What Flint does here is argue to the conclusion that Abbott is not sexist or Misogynist because he clearly loves his family. You might also note that this is a poorly chosen example on Flint’s part as believing in gender equality doesn’t have much to do with whether or not you love your family, but rather whether you treat all people as persons regardless of gender, but that’s not my main point today. The bigger problem here is that one example for the conclusion is chosen, where-as many well known counter examples are ignored. For example, as many have reported Abbott once said this:

“‘What the housewives of Australia need to understand as they do the ironing is that if they get it done commercially it’s going to go up in price and their own power bills when they switch the iron on are going to go up, every year…’”

On this face of it this is a very sexist comment.
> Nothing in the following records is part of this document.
- beta-gallium oxide in #12, P_O, in its lowest form at each charge: r²SCAN (remark: not checked against measurements) relaxation volume ΔV_rel of the +1 charge state, Fermi energy at the valence band edge 15.6 Å^3, defect relaxation volume in charge state +1 at E_F = E_CBM 22.8 Å^3, linear strain dependence of the formation energy under in-plane biaxial tension on (001), defect charge +1, Fermi level pinned at the valence band edge -384 meV/%, formation energy change per unit tensile strain under [100] uniaxial stress, q = +1, E_F at the valence band maximum -123 meV/%
- β-silicon nitride, P_Si, charge -2, spin 1/2, about C1 symmetry, nucleus: Si with 4 N at 1.72 to 1.75 Å, 2.89 Å from the atom with the most spin, mean of 2 alike: HSE06 (remark: this charge is never the stable one) Voronoi spin population of the atom 0.012 electrons, net s-electron spin within the atom's projector augmented-wave sphere 0.003 electrons, p-projected spin magnetization within the atom's PAW sphere 0.004 electrons, N_d↑ − N_d↓ in the atom's PAW sphere 0.002 electrons
- tricarbonyl(1,3-cyclohexadiene)ruthenium adsorbed on amorphous SiO2 with 4.1 F per nm², coverage 0.69 per nm², intact: rev-vdW-DF2//r²SCAN+rVV10 (remark: not checked against measurements; one small patch, and a learned potential made the glass; the surface is metastable, as it has a lower form) adsorption energy, negative when adsorption is favourable -0.65 eV
- the aqueous cleavage of the Si-O bond of Si(OH)3-OH by water (helped by H3PO4), 3 further explicit waters, etchant at 1 mol/L, associative path: PBE0-D3(BJ)/SMD//B3LYP-D4 (remark: this method missed its lab check) relative Gibbs energy of the pre-reactive complex (25 °C, separated reactants as zero) 16.3 kJ/mol, free energy of intermediate 1 (adduct) at 25 °C with respect to the separated reactants 75.7 kJ/mol, Gibbs energy ΔG of the 2nd intermediate (addition complex) relative to the infinitely separated reactants at 25 °C 65.9 kJ/mol, ΔG_PC relative to isolated reactants (T = 25 °C) 12.0 kJ/mol
- monoclinic HfO2 in P21/c, B on Hf's site, charge +1, spin 1, about C1 symmetry, nucleus: Hf with 7 O at 2.03 to 2.20 Å, 4.39 Å from the atom with the most spin: DD-PBE0 on HSE06 geometries (remark: a lower, rearranged state exists; the isotropic part lacks core polarization) isotropic hyperfine coupling constant of ¹⁷⁷Hf -11.6 MHz, axial part (A∥ − A_iso)/2 of the ¹⁷⁷Hf hyperfine tensor -0.37 MHz
- one titanium atom on free-standing monolayer 1H-WS₂ with oxygen in place of one sulfur of the upper face, where it lands from above: r²SCAN+rVV10 Ti Bader charge 1.32 e, atomic moment of titanium by Hirshfeld analysis 1.44 Bohr magnetons, total magnetic moment 2 Bohr magnetons, d_min(Ti–O) 1.83 Å, d_min(Ti–S) 2.46 Å, d_min(Ti–W) 2.62 Å
- Mg–Mo pair (neutral atoms, isolated), lowest electronic state found, relative to the separate atoms: scalar-relativistic LDA (remark: not checked against measurements) interaction energy at a separation of 0.5 Å 1001.2 eV, interaction energy at a separation of 0.6 Å 553.4 eV, interaction energy at a separation of 0.7 Å 330.5 eV, interaction energy at a separation of 0.8 Å 212.1 eV, interaction energy at a separation of 0.9 Å 140.6 eV, interaction energy at a separation of 1 Å 94.16 eV
- wurtzite AlN containing 8.33 at.% lanthanum relative to total cations, stress-free, one quasi-random Al44La4N48 cell, lowest unconstrained path found for polarization reversal in 48 formula units: PBEsol (remark: not checked against measurements) ferroelectric switching barrier 58.1 meV per formula unit
- gas-phase dissociation ZrCp2Me → ZrCpMe + Cp: ωB97M-V//ωB97X-D3(BJ) (remark: not checked against measurements) bond dissociation energy at 0 K 4.77 eV
- osmium monosilicide in #221, 0.2 at.% excess Si: PBEsol + dilute-defect thermodynamics (remark: the same calculation in r2SCAN missed its lab check on diffusion in compounds; a lower path may exist) effective activation energy for divacancy-mediated diffusion at 300 °C (formation + migration) 5.04 eV, effective activation energy for diffusion via the Os interstitial at 300 °C (formation + migration) 10.51 eV
- Cu at the Σ7 (321)[-111] symmetric tilt grain boundary in fcc Rh, substituting on the most compressed Rh site, one solute atom per 0.81 nm²: r²SCAN (remark: this method missed its lab check) segregation energy from substitutional solution in bulk rhodium (negative when the solute is bound) -0.06 eV
- aqueous conversion of [In(C6H12NO4)(H2O)3]²⁺ (capped octahedral, singlet, ligand bound by 2 alcohol OH, 1 amine N and 1 carboxyl O, protonated at coordinated alcohol O ×2) to [In(C6H12NO4)(H2O)2]²⁺ (octahedral, singlet, ligand bound by 2 alcohol OH, 1 amine N and 1 carboxyl O, protonated at coordinated alcohol O ×2), balanced by liquid water; ligand, in any protonation state: bicinate: LC-ωPBE-D3(BJ)/SMD//B3LYP-D4 with no outer waters (remark: not checked against measurements) change in standard Gibbs free energy at 25 °C 7.1 kJ/mol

Now it might be possible for Flint to suggest that this statement is misused if taken as evidence of sexism (perhaps it was sarcasm?) but instead of considering this evidence it is ignored. Thus, we see Flint’s argument relies on selecting examples which fit the conclusion.

The second instance I want to note today is that Flint suggests that Abbott is a sensitive and compassionate person and cites as evidence of this his discussion of Christopher Pearson. However, other public statements from Abbott such as repeated statements to “turn the boats back” (eg) suggest otherwise, or at least that his compassion are not universal. again instead of taking  this evidence seriously as a potential counter example Flint simply ignores it.

In order to support a conclusion all relevant evidence must be considered and the author of this piece hasn’t done so. By selecting evidence which supports a prior conviction and ignoring well known counter examples the author fails to support their conclusions.